ABOUT THIS TASK:
What does the Sudan travel account below say on these points?
(a) With which 60s group did Grace Slick sing?
(b) How long did the train trip from Shendi to Abu Hamed take?
(c) What was the establishment in Abu Hamed near?

3) The town of El Khandak
As Grace Slick of the 60s group Jefferson Airplane once sang, “You can listen to a thousand different reasons why you can’t go.” I chose to listen to my heart, which told me to get there as fast as the Sudanese transportation system would allow. It only took 48 hours to travel by train from Shendi to Abu Hamed, counting breakdowns in the desert, roof-riding to admire the view, and chatting with the train personnel who must have been paid by the hour, rather than by the distance covered. A fun ride, in other words.
1) Dreadlocks on a train – heading downriver
One amenity of Sudanese travel was the availability in most towns of government rest houses, where a traveler could rest, shower, and sleep the hot days away while waiting for the next ride to show up. Abu Hamed had a wonderful establishment near the train depot, very comfortable and friendly. And when I use the word friendly in reference to the Sudan, the concept is one that implies fullness of meaning. The further one gets from civilization in the desert regions, the more wonderful, open, thoughtful, and intelligent are the inhabitants.

RECORDS PROVIDED:
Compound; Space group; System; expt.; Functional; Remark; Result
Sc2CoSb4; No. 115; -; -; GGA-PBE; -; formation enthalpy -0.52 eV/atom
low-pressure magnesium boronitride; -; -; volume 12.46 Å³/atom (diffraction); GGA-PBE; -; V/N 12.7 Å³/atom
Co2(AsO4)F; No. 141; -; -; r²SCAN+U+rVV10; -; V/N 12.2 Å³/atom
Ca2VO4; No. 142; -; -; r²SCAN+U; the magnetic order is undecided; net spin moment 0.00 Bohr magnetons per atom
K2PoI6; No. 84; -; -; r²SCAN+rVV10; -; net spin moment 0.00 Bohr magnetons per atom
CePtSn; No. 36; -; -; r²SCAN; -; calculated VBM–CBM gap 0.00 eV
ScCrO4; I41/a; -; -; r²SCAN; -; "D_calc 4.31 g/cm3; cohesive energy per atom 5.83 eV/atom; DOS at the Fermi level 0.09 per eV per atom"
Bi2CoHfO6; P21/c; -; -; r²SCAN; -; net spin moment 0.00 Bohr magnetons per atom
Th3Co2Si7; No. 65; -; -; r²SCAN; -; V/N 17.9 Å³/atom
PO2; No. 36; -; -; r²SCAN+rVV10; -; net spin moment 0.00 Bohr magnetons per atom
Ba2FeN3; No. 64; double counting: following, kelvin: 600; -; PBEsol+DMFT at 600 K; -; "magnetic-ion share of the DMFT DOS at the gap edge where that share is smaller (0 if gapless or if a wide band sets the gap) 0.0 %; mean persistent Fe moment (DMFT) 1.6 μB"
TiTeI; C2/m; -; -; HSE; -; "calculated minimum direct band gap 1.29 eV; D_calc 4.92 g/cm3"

RESULT OF THE TASK:
(a) Jefferson Airplane
(b) 48 hours
(c) The train depot